The beauty of rollups goes beyond mimicking Ethereum but extending its utility. Aztec is an opportunity to enshrine privacy at the base layer with the benefit of Ethereum’s security guarantees.
At the time of its invention, Ethereum traded privacy for public consensus. Trustless, private execution enabled by advanced zero knowledge cryptography had yet to be invented. After all, it wasn’t until 2018 that Zac Williamson and Ariel Gabizon published Plonk, the first zkSNARK that was practical for widespread use in blockchain applications.
But while public account-based blockchain models like Ethereum can’t support native privacy, UTXO-based privacy solutions can’t support the robust ecosystem of applications and tools that have been created for public smart contract platforms.
That’s why Aztec is both.
Aztec combines public and private execution into a single zkRollup, providing seamless composability across encrypted and unencrypted transactions. If Ethereum’s innovation was allowing read and write to public state, Aztec’s is the ability to read and write to both public and private state.
The combination of public and private into a single hybrid roll-up enables confidentiality and auditability:
- Private voting for public DAOs
- Private sessions of public games
- Private trades on public AMM’s
Aztec goes beyond unauditable private transactions, enabling smart contracts that allow for flexible compliance and view permissions.
How does it work?
Aztec takes the prior work achieved with our Connect architecture and massively extends its scope and functionality.
Connect leveraged an encrypted UTXO architecture in which value notes represented money.
In Aztec, we’ve carried on with the same design with one key difference: UTXOs can represent not only “the value of a token”, but any data you like.
UTXO’s now store entire smart contracts.
Connect supported just 3 custom-built circuits. Aztec can support arbitrary smart contract logic over both public and private state. That means developers can access the full set of Ethereum use-cases, plus entirely new encryption-enabled applications.
Where Connect was designed for and limited to DeFi, Aztec is limited only by your imagination.
Aztec’s public and private state environments are fully composable–meaning any function can call any other function.
This leads to completely new blockchain paradigms like private-to-private function calls: smart contracts whose logic is invisible to blockchain observers can call other contracts with invisible logic.

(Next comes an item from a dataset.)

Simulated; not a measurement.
{"formula": "MgFe2O4", "space_group": "Cmcm", "property": "relaxed structure and formation energy", "method": {"name": "r²SCAN+U (U = 2.5 eV on Fe)", "program": "dft", "known_error": "On oxides and halides with a U in our tests, it missed measured formation enthalpies by 0.03 eV per atom and volumes by 1% on average. Its competing phases and elements may have used one too. Put on one zero, their energies agreed within 0.13 meV per atom in nine of ten, but about one magnetic run in fifty ended in another state."}, "notes": ["A learned potential took the relaxation's first steps, and DFT finished it. No distortion of lower symmetry was looked for, except any that an order of spins or orbitals brings, so the crystal may be unstable against one.", "The hull is built from a list of measured and predicted phases of these elements, in the same method. Most of those were relaxed by a learned potential and then loosely by DFT, which in a few left the potential's cell as it was.", "The energies of the metals with a U, and of O₂, F₂ and Cl₂, each have a shift that is fitted to measured formation enthalpies.", "A label such as O1 counts that element's sites, in the structure's order.", "The formation energy is relative to hcp Mg, Fe's fitted energy and O₂'s fitted energy.", "Its gap is called direct or indirect in the zone of the magnetic cell, which is twice as large as the crystal's primitive cell and folds its bands.", "In our tests on oxides, the gap in r²SCAN with a U missed measured ones by 0.5 eV on average, and was about as often too wide as too narrow.", "r²SCAN+U can choose the wrong magnetic order, or give one to a crystal that really has none."], "values": {"formation_energy_eV_per_atom": -2.011, "energy_above_hull_meV_per_atom": 100, "band_gap_eV": 1.78, "gap_is_direct": true, "least_direct_gap_eV": 1.78, "density_g_per_cm3": 4.86, "volume_Å3_per_atom": 9.76, "magnetic_order": "antiferromagnetic", "kind_of_order_is_decided_in_this_method": true, "net_moment_μB_per_formula_unit": 0.0, "dimensions_of_bonding": 3, "is_polar": false, "nearest_neighbours_Å": {"Fe–O": 1.94, "Mg–O": 2.05}, "neighbours": {"Mg": "8 O (2 at 2.05, 4 at 2.24 and 2 at 2.69 Å)", "Fe": "6 O at 1.94 to 2.09 Å [FeO₆ octahedron, angles 83 to 98°]", "O1": "4 Fe at 2.06 Å and 2 Mg at 2.69 Å", "O2": "2 Fe at 1.94 Å and 2 Mg at 2.05 Å", "O3": "3 Fe (2 at 2.02 and 1 at 2.09 Å) and 2 Mg at 2.24 Å"}, "shortest_distances_of_other_pairs_Å": {"Mg–Mg": 2.89, "Fe–Fe": 2.89, "Mg–Fe": 2.98}, "lowest_mixture_of_other_formulas": [{"formula": "Fe2O3", "space_group": "R-3c", "share_of_atoms": 0.714, "formation_energy_eV_per_atom": -1.703, "structure_is_from": "the Materials Project"}, {"formula": "MgO", "space_group": "Fm-3m", "share_of_atoms": 0.286, "formation_energy_eV_per_atom": -3.047, "structure_is_from": "the Materials Project"}], "energy_above_that_mixture_meV_per_atom": 76}, "measured": ["Measured on MgFe2O4 (spinel, Fd-3m): density 4.52 g/cm³ (given as specific gravity).", "Measured on MgFe2O4 (spinel, Fd-3m): density 4.52 g/cm³ (X-ray density).", "Measured on MgFe2O4 (cubic, Fd-3m): density 4.52 g/cm³.", "Measured on MgFe2O4 (Fd-3m): formation enthalpy -1427.7 kJ/mol (298 K).", "Measured on MgFe2O4 (Fd-3m): formation enthalpy -349.9 kcal/mol (298 K).", "Measured on MgFe2O4 (Fd-3m): formation enthalpy -341.4 kcal/mol (298 K).", "Measured on MgFe2O4 (spinel, Fd-3m): saturation moment per atom 0.157 μB (0 K).", "Measured on MgFe2O4 (alloy, Fd-3m): saturation moment per atom 0.1668 μB (10 K, magnetometry to 90 kOe).", "Measured on MgFe2O4 (spinel, Fd-3m): saturation moment per atom 0.157 μB (extrapolated to 0 K).", "Measured on MgFe2O4 (P4122): volume 9.98 Å³/atom (diffraction)."], "structure": {"cell": {"a": 2.89, "b": 9.626, "c": 9.823}, "sites": [["Mg", "4c", 0, 0.1142, 0.25], ["Fe", "8f", 0, 0.368, 0.0754], ["O", "4a", 0, 0, 0], ["O", "4c", 0, 0.4627, 0.25], ["O", "8f", 0, 0.2735, 0.6158]], "relaxed_in": "r²SCAN+U (U = 2.5 eV on Fe)", "before_relaxation": {"source": "a calculated one from the Open Quantum Materials Database", "space_group": "Cmcm", "cell": {"a": 2.882, "b": 9.602, "c": 9.79}, "sites": [["Mg", "4c", 0, 0.1136, 0.25], ["Fe", "8f", 0, 0.3675, 0.0752], ["O", "4a", 0, 0, 0], ["O", "4c", 0, 0.4645, 0.25], ["O", "8f", 0, 0.273, 0.6165]]}}, "notes_on_the_results": {"notes": ["Through its 8 O, Mg shares faces with 2 Mg, edges with 10 Fe, and corners with 2 Mg and 4 Fe. Through its 6 O, Fe shares edges with 5 Mg and 5 Fe, and corners with 2 Mg and 3 Fe (Fe–O–Fe 124 to 180°).", "The crystal lies 100 meV per atom above another structure of this formula, one from the Materials Project in space group P4_122. That structure has a formation energy of −2.111 eV per atom and 10.5 Å³ per atom, and is listed with 28 atoms in its primitive cell. On its own mesh of k-points, that structure's gap is 2.4 eV in r²SCAN+U (a full calculation may find another magnetic order, and a gap that differs by about 1 eV). The Materials Project or the COD lists a sample in that space group.", "Occupations of the d shells' natural orbitals, out of 1 for each spin, with U = 2.5 eV on Fe: Fe, majority 1.00 × 3, 0.99 × 2 and minority 0.28, 0.27, 0.10 × 2, 0.08."]}, "run_times": {"relaxation_and_ground_state": ["r²SCAN+U single point, 6 runs (14 atoms): from 9 s (180 k-points, light settings) to 22 s (180 k-points, spin-polarised, light settings) on 4 vCPUs (AMD EPYC), summing to 1.7 min.", "r²SCAN+U single point, 15 runs (spin-polarised): from 7 s (14 atoms, 180 k-points, light settings) to 23 s (28 atoms, 160 k-points) on 16 vCPUs (AMD EPYC), summing to 2.8 min.", "r²SCAN+U relaxation, 4 runs (spin-polarised): from 14 s (28 atoms, 32 k-points, 6 steps) to 17 s (28 atoms, 40 k-points, 6 steps) on 16 vCPUs (AMD EPYC), summing to 62 s.", "r²SCAN+U single point with band energies, 2 runs (28 atoms, 160 k-points, spin-polarised): 19 s (bands at 9 k-points) and 28 s (bands at 74 k-points) on 16 vCPUs (AMD EPYC).", "Together these used 81 vCPU-minutes."]}}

Aztec is building a true privacy ecosystem–a network of smart contracts that can draw from and write to whichever ledger is most convenient:
- a visible, public one to support primitives requiring transparency like AMMs and lending protocols
- an invisible private one enabling the creation of private decentralized governance, finance, identity, and gaming.
View permissions and compliance
Aztec maintains the same segregation between viewing and spending keys as Connect, while extending viewing key permissions to each contract for fine-grained control on data access.
Because Aztec allows for permissioning on a contract-by-contract basis, compliance can be implemented flexibly with new blockchain primitives: decentralized identity, third-party verification, and view key sharing.
Applications no longer have to think about all-or-nothing approaches: Aztec supports the full spectrum of programmably private permissions.
Noir: Write Code, not Circuits
In order to enable private smart contract computation, Aztec Labs is contributing to core development of Noir, the universal language of zero knowledge.
Noir is an open-source, generalized zero knowledge circuit writing language compatible with any proving back-end and verifiable on any blockchain with customizable smart contract verifiers.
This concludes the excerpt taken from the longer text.